» WHAT THE EXERCISE ASKS: Please reproduce the full set of data below exactly.

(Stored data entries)

Simulation summary

Compound & Symmetry & Case & Method & Remark & Result & experimental value \\
\hline
iridium & Cm & - & DFT-r2SCAN & - & cell volume per atom 16.4 Å^3/atom & Ir (Fm-3m): volume = 14.15 Å³/atom (diffraction) \\
Na$_6$WSiS$_8$ & I-4 & element: Na, temperature: 600, vacancies: 2 & PET-MAD, by classical dynamics & - & log10 of the Na tracer diffusion coefficient (or its upper bound) at 600 K with 2% Na vacancies, from MD with a universal interatomic potential -5.70 cm²/s; log10 partial ionic conductivity of sodium at 600 K with 2% of Na sites unoccupied (MD with a universal ML force field, value or upper bound) -0.57 S/cm; Arrhenius barrier E$_{act}$ for Na diffusion at a vacancy fraction of 2% on Na sites, by MD with a universal ML force field 0.26 eV & - \\
Zr3CuN & Cmcm & - & DFT-r2SCAN & - & net magnetization 0.00 Bohr magnetons per atom & - \\
triclinic MnSiAs2O6 & P-1 & compare: mixture & LDA against the same mixture relaxed again & - & ΔE$_{LDA}$ vs. competing-phase mixture 15 meV/atom & - \\
HgZn3Ga4As4Te4 & Pm & - & r²SCAN+rVV10 & - & donor level depth E$_C$ − E$_D$ (hydrogenic model) 4.4 meV; orbit radius of a donor electron in the hydrogenic model 119.8 Å; static permittivity ε$_s$ in the screened Coulomb potential of a point charge 13.7 & - \\
molybdenum tetraboride(01-12) & P-3m1 & - & r²SCAN+rVV10 & - & E$_{surf}$ 3.22 J m-2 & - \\
thorium ruthenium boride (ThRu$_2$B$_2$) & Fddd & (101) surface & DFT-r2SCAN & - & E$_{vac}$ − E$_F$ 4.00 eV & - \\
Na$_2$LaAcO$_2$N$_2$H$_2$ & P-3m1 & - & DFT-r2SCAN & - & E$_f$ -1.55 eV atom⁻¹ & - \\
magnesium platinum aluminum oxide (MgPtAl$_2$O$_6$) & R3 & - & DFT-r2SCAN & - & E$_f$ -2.42 eV atom⁻¹ & - \\
copper zinc titanium nitride (CuZnTi$_4$N$_3$) & P3m1 & - & DFT-r2SCAN & - & cell volume per atom 11.4 Å^3/atom & - \\
Cu-Sn-Bi compound Cu$_9$Sn$_8$Bi$_3$ & R-3m & - & r²SCAN+rVV10 & - & shear modulus μ 33 GPa; tensile modulus 87 GPa & - \\
Mo$_3$S$_3$Br(01-12) & R-3 & - & DFT-r2SCAN & - & E$_{vac}$ − E$_F$ 4.97 eV & - \\
lithium nickel germanide (Li$_2$NiGe) & F-43m & (110) surface, no spin & DFT-r2SCAN & - & E$_{surf}$ 1.00 J m-2 & - \\
HfTe2 & P63mc & - & r²SCAN+D4 & - & interlayer sliding barrier 1.05 meV Å⁻²; interlayer sliding barrier (at the harder gap if there are two) 1.05 meV Å⁻² & - \\
La$_8$PdTa$_6$WO$_{32}$ & P1 & - & r²SCANh & - & calculated smallest direct band-gap energy E$_g$,dir 1.98 eV; calculated E$_g$ (with SOC) 1.96 eV; mass density 7.67 g/cm^3; energy relative to competing phases 24 meV/atom & - \\
Zr-Zn-Sn compound Zr$_5$ZnSn$_3$ & P6$_3$/mcm & - & DFT-r2SCAN & - & mass density 7.60 g/cm^3; energy relative to competing phases -49 meV/atom; E$_{coh}$ 5.06 eV atom⁻¹; electronic density of states at the Fermi level N(E$_F$) 0.67 per eV per atom & - \\
thorium iron germanide (ThFeGe$_2$) & P2$_1$/m & (11-2) surface & DFT-r2SCAN & - & E$_{vac}$ − E$_F$ 3.97 eV & - \\
lutetium(III) telluride & R-3m & - & r²SCANh & - & net magnetization 0.00 Bohr magnetons per atom & - \\
CaY$_3$ZnGaSe$_8$(111) & Pmn2$_1$ & - & r²SCAN+rVV10 & - & E$_{surf}$ 0.65 J m-2 & - \\
barium arsenide (Ba$_5$As$_3$) & P6$_3$/mcm & (0001) surface & r²SCAN+rVV10 & - & E$_{vac}$ − E$_F$ 1.76 eV & - \\
barium zinc sulfide (BaZnS$_2$) & C2/c & (010) surface & r²SCAN+rVV10 & - & E$_{surf}$ 0.41 J m-2 & - \\
Ni$_8$OSe$_{15}$ & Cm & - & DFT-HSE06 & - & calculated band-gap energy 1.17 eV & - \\
tantalum molybdenum oxide (Ta$_2$MoO$_8$) & Cmcm & element: Mo & PBEsol+U+V & - & mean linear-response U 5.51 eV; average intersite interaction V with the ligands from linear-response theory 1.65 eV; fraction of d character at the top of the valence band in PBEsol+U+V 1 % & - \\
zavaritskite (bismuth oxide fluoride) & P4/nmm & - & r²SCAN+D4 & - & cell volume per atom 14.4 Å^3/atom & volume = 14.66 Å³/atom (diffraction) \\
LaCdB$_5$O$_{10}$(10-2) & P2$_1$/c & - & DFT-r2SCAN & - & E$_{vac}$ − E$_{VBM}$ 5.58 eV & - \\
Tm2Be2O5 & P-1 & - & DFT-HSE06 & 4f levels left out & calculated smallest direct band-gap energy E$_g$,dir 5.87 eV; calculated E$_g$ (with SOC) 5.68 eV & - \\
zirconium tantalum carbide (Zr$_2$Ta$_2$C$_3$) & C2/m & (201) surface & DFT-r2SCAN & - & E$_{vac}$ − E$_F$ 3.70 eV & - \\
Mg3SbN & Pm-3m & - & DFT-r2SCAN & - & cell volume per atom 16.3 Å^3/atom & - \\
Cu$_6$GeMoS$_8$ & F-43m & - & DD-r²SCANH with spin-orbit coupling & - & calculated band-gap energy 0.38 eV & - \\
Th26N27 & Fm-3m & - & DFT-r2SCAN & - & mass density 11.44 g/cm^3; E$_{coh}$ 7.05 eV atom⁻¹; electronic density of states at the Fermi level N(E$_F$) 0.465 per eV per atom & - \\
manganese niobium oxide (Mn$_3$Nb$_7$O$_{14}$) & Cmcm & (001) surface & DFT-r2SCAN & - & E$_{vac}$ − E$_F$ 3.20 eV & - \\
potassium copper sulfide (K$_3$CuS$_2$) & I4$_1$32 & - & DFT-r2SCAN & - & cell volume per atom 30.6 Å^3/atom & - \\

» TASK SOLUTION:
Simulation summary

Compound & Symmetry & Case & Method & Remark & Result & experimental value \\
\hline
iridium & Cm & - & DFT-r2SCAN & - & cell volume per atom 16.4 Å^3/atom & Ir (Fm-3m): volume = 14.15 Å³/atom (diffraction) \\
Na$_6$WSiS$_8$ & I-4 & element: Na, temperature: 600, vacancies: 2 & PET-MAD, by classical dynamics & - & log10 of the Na tracer diffusion coefficient (or its upper bound) at 600 K with 2% Na vacancies, from MD with a universal interatomic potential -5.70 cm²/s; log10 partial ionic conductivity of sodium at 600 K with 2% of Na sites unoccupied (MD with a universal ML force field, value or upper bound) -0.57 S/cm; Arrhenius barrier E$_{act}$ for Na diffusion at a vacancy fraction of 2% on Na sites, by MD with a universal ML force field 0.26 eV & - \\
Zr3CuN & Cmcm & - & DFT-r2SCAN & - & net magnetization 0.00 Bohr magnetons per atom & - \\
triclinic MnSiAs2O6 & P-1 & compare: mixture & LDA against the same mixture relaxed again & - & ΔE$_{LDA}$ vs. competing-phase mixture 15 meV/atom & - \\
HgZn3Ga4As4Te4 & Pm & - & r²SCAN+rVV10 & - & donor level depth E$_C$ − E$_D$ (hydrogenic model) 4.4 meV; orbit radius of a donor electron in the hydrogenic model 119.8 Å; static permittivity ε$_s$ in the screened Coulomb potential of a point charge 13.7 & - \\
molybdenum tetraboride(01-12) & P-3m1 & - & r²SCAN+rVV10 & - & E$_{surf}$ 3.22 J m-2 & - \\
thorium ruthenium boride (ThRu$_2$B$_2$) & Fddd & (101) surface & DFT-r2SCAN & - & E$_{vac}$ − E$_F$ 4.00 eV & - \\
Na$_2$LaAcO$_2$N$_2$H$_2$ & P-3m1 & - & DFT-r2SCAN & - & E$_f$ -1.55 eV atom⁻¹ & - \\
magnesium platinum aluminum oxide (MgPtAl$_2$O$_6$) & R3 & - & DFT-r2SCAN & - & E$_f$ -2.42 eV atom⁻¹ & - \\
copper zinc titanium nitride (CuZnTi$_4$N$_3$) & P3m1 & - & DFT-r2SCAN & - & cell volume per atom 11.4 Å^3/atom & - \\
Cu-Sn-Bi compound Cu$_9$Sn$_8$Bi$_3$ & R-3m & - & r²SCAN+rVV10 & - & shear modulus μ 33 GPa; tensile modulus 87 GPa & - \\
Mo$_3$S$_3$Br(01-12) & R-3 & - & DFT-r2SCAN & - & E$_{vac}$ − E$_F$ 4.97 eV & - \\
lithium nickel germanide (Li$_2$NiGe) & F-43m & (110) surface, no spin & DFT-r2SCAN & - & E$_{surf}$ 1.00 J m-2 & - \\
HfTe2 & P63mc & - & r²SCAN+D4 & - & interlayer sliding barrier 1.05 meV Å⁻²; interlayer sliding barrier (at the harder gap if there are two) 1.05 meV Å⁻² & - \\
La$_8$PdTa$_6$WO$_{32}$ & P1 & - & r²SCANh & - & calculated smallest direct band-gap energy E$_g$,dir 1.98 eV; calculated E$_g$ (with SOC) 1.96 eV; mass density 7.67 g/cm^3; energy relative to competing phases 24 meV/atom & - \\
Zr-Zn-Sn compound Zr$_5$ZnSn$_3$ & P6$_3$/mcm & - & DFT-r2SCAN & - & mass density 7.60 g/cm^3; energy relative to competing phases -49 meV/atom; E$_{coh}$ 5.06 eV atom⁻¹; electronic density of states at the Fermi level N(E$_F$) 0.67 per eV per atom & - \\
thorium iron germanide (ThFeGe$_2$) & P2$_1$/m & (11-2) surface & DFT-r2SCAN & - & E$_{vac}$ − E$_F$ 3.97 eV & - \\
lutetium(III) telluride & R-3m & - & r²SCANh & - & net magnetization 0.00 Bohr magnetons per atom & - \\
CaY$_3$ZnGaSe$_8$(111) & Pmn2$_1$ & - & r²SCAN+rVV10 & - & E$_{surf}$ 0.65 J m-2 & - \\
barium arsenide (Ba$_5$As$_3$) & P6$_3$/mcm & (0001) surface & r²SCAN+rVV10 & - & E$_{vac}$ − E$_F$ 1.76 eV & - \\
barium zinc sulfide (BaZnS$_2$) & C2/c & (010) surface & r²SCAN+rVV10 & - & E$_{surf}$ 0.41 J m-2 & - \\
Ni$_8$OSe$_{15}$ & Cm & - & DFT-HSE06 & - & calculated band-gap energy 1.17 eV & - \\
tantalum molybdenum oxide (Ta$_2$MoO$_8$) & Cmcm & element: Mo & PBEsol+U+V & - & mean linear-response U 5.51 eV; average intersite interaction V with the ligands from linear-response theory 1.65 eV; fraction of d character at the top of the valence band in PBEsol+U+V 1 % & - \\
zavaritskite (bismuth oxide fluoride) & P4/nmm & - & r²SCAN+D4 & - & cell volume per atom 14.4 Å^3/atom & volume = 14.66 Å³/atom (diffraction) \\
LaCdB$_5$O$_{10}$(10-2) & P2$_1$/c & - & DFT-r2SCAN & - & E$_{vac}$ − E$_{VBM}$ 5.58 eV & - \\
Tm2Be2O5 & P-1 & - & DFT-HSE06 & 4f levels left out & calculated smallest direct band-gap energy E$_g$,dir 5.87 eV; calculated E$_g$ (with SOC) 5.68 eV & - \\
zirconium tantalum carbide (Zr$_2$Ta$_2$C$_3$) & C2/m & (201) surface & DFT-r2SCAN & - & E$_{vac}$ − E$_F$ 3.70 eV & - \\
Mg3SbN & Pm-3m & - & DFT-r2SCAN & - & cell volume per atom 16.3 Å^3/atom & - \\
Cu$_6$GeMoS$_8$ & F-43m & - & DD-r²SCANH with spin-orbit coupling & - & calculated band-gap energy 0.38 eV & - \\
Th26N27 & Fm-3m & - & DFT-r2SCAN & - & mass density 11.44 g/cm^3; E$_{coh}$ 7.05 eV atom⁻¹; electronic density of states at the Fermi level N(E$_F$) 0.465 per eV per atom & - \\
manganese niobium oxide (Mn$_3$Nb$_7$O$_{14}$) & Cmcm & (001) surface & DFT-r2SCAN & - & E$_{vac}$ − E$_F$ 3.20 eV & - \\
potassium copper sulfide (K$_3$CuS$_2$) & I4$_1$32 & - & DFT-r2SCAN & - & cell volume per atom 30.6 Å^3/atom & - \\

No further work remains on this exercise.